A spokesperson for the select committee declined to comment about what else such a line of inquiry might involve. But a subpoena to Giuliani, the lead Trump lawyer at the Willard, is understood to be in the offing, according to a source familiar with the matter.
However, seems that the night before the Capitol attack, Trump called the lawyers and non-lawyers at the Willard separately, because Giuliani did not want to have non-lawyers participate on sensitive calls and jeopardize claims to attorney-client privilege.
It was not clear whether Giulaini might invoke attorney-client privilege as a way to escape cooperating with the investigation in the event of a subpoena, but Congressman Jamie Raskin, a member of the select committee, noted the protection does not confer broad immunity.
“The attorney-client privilege does not operate to shield participants in a crime from an investigation into a crime,” Raskin said. “If it did, then all you would have to do to rob a bank is bring a lawyer with you, and be asking for advice along the way.”
Plus, Trump made several calls the day before the Capitol attack from both the White House residence, his preferred place to work, as well as the West Wing, but it was not certain from which location he phoned his top lieutenants at the Willard.

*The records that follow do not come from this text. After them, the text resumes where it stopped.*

Computed values

| Compound | Symmetry | Functional | E_form [eV atom⁻¹] |
|---|---|---|---|
| Cd1 S1 Se4 Zn4 | I-4m2, tetragonal | PBEsol | -0.66 |
| Ni4 Pt3 | R3, rhombohedral | PBEsol | -0.04 |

First-principles data

Compound & Space group & Functional & Result \\
\hline
Co2RhPt & Cmcm & r²SCAN & D$_{calc}$ 13.34 g/cc; ΔE vs. competing phases -7 meV/atom; cohesive energy E$_{c}$ 5.22 eV/atom; total density of states (TDOS) at E$_{F}$ 0.53 per eV per atom \\
Zr$_{3}$InS$_{6}$ & P$\bar{3}$1m, trigonal & r²SCAN & D$_{calc}$ 3.57 g/cc; ΔE vs. competing phases 13 meV/atom; cohesive energy E$_{c}$ 5.32 eV/atom; total density of states (TDOS) at E$_{F}$ 0.35 per eV per atom \\
Sn$_{3}$Ni$_{5}$Li & P6$_{3}$22, hexagonal & r²SCAN & D$_{calc}$ 8.69 g/cc; ΔE vs. competing phases 63 meV/atom; cohesive energy E$_{c}$ 4.01 eV/atom; total density of states (TDOS) at E$_{F}$ 0.36 per eV per atom \\
Nb$_{2}$MnCo$_{2}$NiO$_{9}$ & P$\bar{3}$, trigonal & r2SCAN+rVV10 & D$_{calc}$ 5.79 g/cc; ΔE vs. competing phases 56 meV/atom; cohesive energy E$_{c}$ 5.95 eV/atom \\
PtTi$_{2}$BN & R$\bar{3}$m, rhombohedral & r²SCAN & D$_{calc}$ 9.43 g/cc; cohesive energy E$_{c}$ 6.49 eV/atom; total density of states (TDOS) at E$_{F}$ 0.48 per eV per atom \\
CsMgBi & Pnma & r2SCAN+rVV10 & D$_{calc}$ 5.75 g/cc; ΔE vs. competing phases 105 meV/atom; cohesive energy E$_{c}$ 2.25 eV/atom \\
Hg$_{2}$Nd$_{2}$Ba$_{2}$H & I$\bar{4}$, tetragonal & r2SCAN+rVV10 & D$_{calc}$ 7.36 g/cc; total density of states (TDOS) at E$_{F}$ 0.72 per eV per atom \\
MoSb$_{2}$O$_{8}$ & P$\bar{1}$, triclinic & r²SCAN & D$_{calc}$ 4.83 g/cc; cohesive energy E$_{c}$ 4.65 eV/atom \\
Mo$_{2}$Nb$_{2}$Ni$_{6}$O$_{17}$ & R32, rhombohedral & r2SCAN+U+rVV10 & D$_{calc}$ 5.28 g/cc \\
Mo$_{4}$Ta & I4/m, tetragonal & r²SCAN & D$_{calc}$ 11.69 g/cc; ΔE vs. competing phases 6 meV/atom; cohesive energy E$_{c}$ 6.20 eV/atom; total density of states (TDOS) at E$_{F}$ 0.43 per eV per atom \\
CrCuO$_{4}$ & Cmcm, orthorhombic & r2SCAN+U & D$_{calc}$ 4.23 g/cc; ΔE vs. competing phases -36 meV/atom \\
antiperovskite La3AlN & Pm-3m & r²SCAN & D$_{calc}$ 5.73 g/cc; ΔE vs. competing phases -65 meV/atom; cohesive energy E$_{c}$ 4.92 eV/atom; total density of states (TDOS) at E$_{F}$ 0.46 per eV per atom \\
W$_{3}$Pt$_{2}$O$_{12}$ & Cmm2, orthorhombic & r²SCAN & D$_{calc}$ 9.20 g/cc; ΔE vs. competing phases 216 meV/atom; cohesive energy E$_{c}$ 5.67 eV/atom \\
Sc$_{2}$Cs$_{3}$Te$_{4}$ & P$\bar{3}$m1, trigonal & r2SCAN+rVV10 & D$_{calc}$ 4.51 g/cc; ΔE vs. competing phases 88 meV/atom; cohesive energy E$_{c}$ 3.61 eV/atom; total density of states (TDOS) at E$_{F}$ 0.37 per eV per atom \\
MgGe$_{28}$MoTe$_{6}$Se$_{24}$ & P1, triclinic & r²SCAN & D$_{calc}$ 5.39 g/cc; ΔE vs. competing phases 113 meV/atom; cohesive energy E$_{c}$ 3.32 eV/atom; total density of states (TDOS) at E$_{F}$ 0.17 per eV per atom \\
Sn$_{4}$SF$_{6}$ & R3, rhombohedral & r2SCAN+rVV10 & D$_{calc}$ 4.98 g/cc; ΔE vs. competing phases 53 meV/atom; cohesive energy E$_{c}$ 4.03 eV/atom \\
[DFT (r2SCAN)] rhombohedral LaScAl₂O₆ (R32): E_form = -3.55 eV per atom
[DFT-PBEsol] orthorhombic HfTiO₄ (hafnium titanate) (Pmmm): longest Hf bond length in the first coordination shell = 2.082 Å
[DFT (LDA)] trigonal Ru₃Co₂ (P3̄m1): magnetic moment per atom = 0.34 μ_B/atom
[SCAN] tetragonal PdNi₂ (I4/mmm), FM state (remark: doubtful: it includes the strain energy of another functional's geometry): E_form = 0.04 eV per atom
[HSE06@PBE] monoclinic GeSiN₂O (Cm), uniaxial strain ε = +2% along [010]: calculated band gap = 4.78 eV
[DFT-PBE] Ni (Fm-3m): magnetic moment per atom = 0.67 μ_B/atom [lab value: saturation moment per atom 0.6 μB (bulk)]
[DFT (LDA)] rhombohedral CuScPCl (R3m) (remark: doubtful): N(E) within ~0.2 eV of EF = 0.922 states/eV per atom
[PET-OMat-S (machine-learned potential)] rhombohedral ZrNbCN (R3m): V/N = 11.9 Å³ per atom
[LAK] In3GaTeSe3 (P3m1), at 2 GPa: calculated band gap = 0.79 eV
[DFT-PBE] orthorhombic TiNiSi (Pnma), +1% (001) biaxial strain: N(E) within ~0.4 eV of EF = 0.580 states/eV per atom, elastic strain energy = 2.368 meV per atom, mean biaxial stress (tension positive) = 3.058 GPa
[DFT-PBE] monoclinic Sn₃GeSi₂N₈ (Pm), uniaxial strain ε = +2% along [001]: longest Ge bond length in the first coordination shell = 1.877 Å, average transverse strain = -0.700 %
[SevenNet-l3i5 (machine-learned potential)] CoRuAl (F-43m): longitudinal sound velocity vl (polycrystalline) = 5.545 km s⁻¹, aggregate shear-wave velocity VS = 1.873 km s⁻¹, Debye temperature from elastic constants = 254.7 K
Simulation summary

crystal & space group & system & measured & functional & mean atomic volume [Å³/atom] \\
\hline
trigonal ordered W0.5Mo0.5Se1.5Te0.5 & P3m1 & [1-100] axis strained uniaxially by -4.5% & - & SevenNet-l3i5+D3(BJ) (machine-learned potential) & 20.7 \\
monoclinic ordered Ge0.5Si0.5O2 & C2 & under biaxial strain of -1% in the (001) plane & - & PET-MAD-S 1.6 (machine-learned potential) & 15.1 \\
Fe3CoPdCu & Amm2 & - & - & EAM (force field) & 12.3 \\
orthorhombic NiCu7 & Cmmm & at a pressure of 4 GPa & - & EAM (force field) & 11.4 \\
SnSiGe2 & Pmm2 & -3% biaxial strain in the (010) plane & - & DFT-PBEsol & 23.9 \\
B2 MgLu & - & - & volume 25.33 Å³/atom (diffraction) & MACE-MPA-0 (machine-learned potential) & 26.0 \\
4H-silicon carbide & - & starting from the P63mc structure & SiC (R3m): volume 10.33 Å³/atom (diffraction) & SevenNet-0 (machine-learned potential) & 10.5 \\
rhombohedral Pb4Sn3Se7 & R-3m & - & - & vdW-DF & 31.4 \\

Calculated properties

hydrolytic cleavage of the Si-Si bond of SiF₃-SiH₃ in liquid water (cluster model for Si), associative reaction in pure water with 3 more waters included explicitly by ωB97M-V/SMD//B3LYP-D4 (remark: this method missed its lab check) -> Gibbs energy barrier at 25 °C (largest rise from the reactants or any minimum reached first) 99.2 kJ/mol, log10 of the Eyring rate per bond in s⁻¹ (25 °C, in pure water) -4.6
PBEsol gives K2NiO2 (space group #139) (-3.6% biaxial strain in the (001) plane) a magnetic moment per atom of 0.4 μB/atom.
r2SCAN gives Mg4MnNi3O8 (space group #166) a magnetic moment per atom of 0.7 μB/atom.
WC predicts that a sheet of NiO (on the lattice of CuO) has a magnetic moment per atom of 0.6 μB/atom.
r2SCAN gives pyrochlore manganese pyroantimonate a magnetic moment per atom of 0.0 μB/atom.
PBEsol predicts that MnNi2Si (space group P4/mmm) has a magnetic moment per atom of 1.0 μB/atom.
PBE predicts that nickel(III) phosphate (space group #152) has a magnetic moment per atom of 0.5 μB/atom.
PBE gives LaTi2RuO6 (space group #8) a magnetic moment per atom of 0.3 μB/atom.
PBE gives MgRuO3 (space group #148) a magnetic moment per atom of 0.4 μB/atom.
PBE predicts that Sc5FeN6 (space group #164) has a magnetic moment per atom of 0.1 μB/atom.
PBEsol gives Ta4Co6RhCu (space group #8) (-2.4% biaxial strain in the (100) plane, other dimensions held) a magnetic moment per atom of 0.2 μB/atom.
PBE gives MnFe2Ni2 (space group I4mm) (remark: doubtful) a magnetic moment per atom of 0.6 μB/atom.
PBEsol predicts that La2TiFeO6 (space group R-3) (-1% biaxial strain in the (0001) plane) has a magnetic moment per atom of 0.4 μB/atom.
PBEsol predicts that Ba2RuSnO6 (space group #123) has a magnetic moment per atom of 0.2 μB/atom.
LDA (VWN) predicts that ordered CoSi0.5Ge0.5 (space group #123) has a magnetic moment per atom of 0.2 μB/atom.
PBE predicts that PdFe (space group #166) (remark: not the ground state) has a magnetic moment per atom of 0.0 μB/atom. As measured, PdFe (disordered fcc, Fm-3m) has a saturation moment per atom of 1.5 μB (298 K, atomically disordered).
LDA gives MnNiSe2 (space group #160) a magnetic moment per atom of 0.8 μB/atom.
r2SCAN predicts that Rb2ZnNiCl6 (space group #164) has a magnetic moment per atom of 0.2 μB/atom.
r2SCAN predicts that NaFeNb2O6 (space group #123) (at 2.5 GPa) has a magnetic moment per atom of 0.3 μB/atom.
r2SCAN gives Na3V3RhO8 (space group #12) a magnetic moment per atom of 0.1 μB/atom.
mBJ gives TiYSc2O6 (space group #155) (at 15 GPa) a magnetic moment per atom of 0.1 μB/atom.
PBE predicts that Ta3CrO8 (space group #71) has a magnetic moment per atom of 0.2 μB/atom.
PBE predicts that Pd3Ni3Mn2N2 (space group #99) (+0.8% uniaxial strain along [001]) has a magnetic moment per atom of 1.0 μB/atom.
WC predicts that cubic SrRuO3 (space group Pm-3m) has a magnetic moment per atom of 0.3 μB/atom. In the lab, SrRuO3 (GdFeO3-type orthorhombic perovskite, Pnma) shows a saturation moment per atom of 0.32 μB (approximate).
PBE predicts that Fe5CoSi5 (space group #12) has a magnetic moment per atom of 0.5 μB/atom.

The distinction is significant, as phone calls placed from the White House residence, even from a landline desk phone, are not automatically
memorialized in records sent to the National Archives after the end of an administration.
That means even if the select committee succeeds in its litigation to pry free Trump’s call detail records from the National Archives, without testimony from people with knowledge of what was said, House investigators might only learn the target and time of the calls.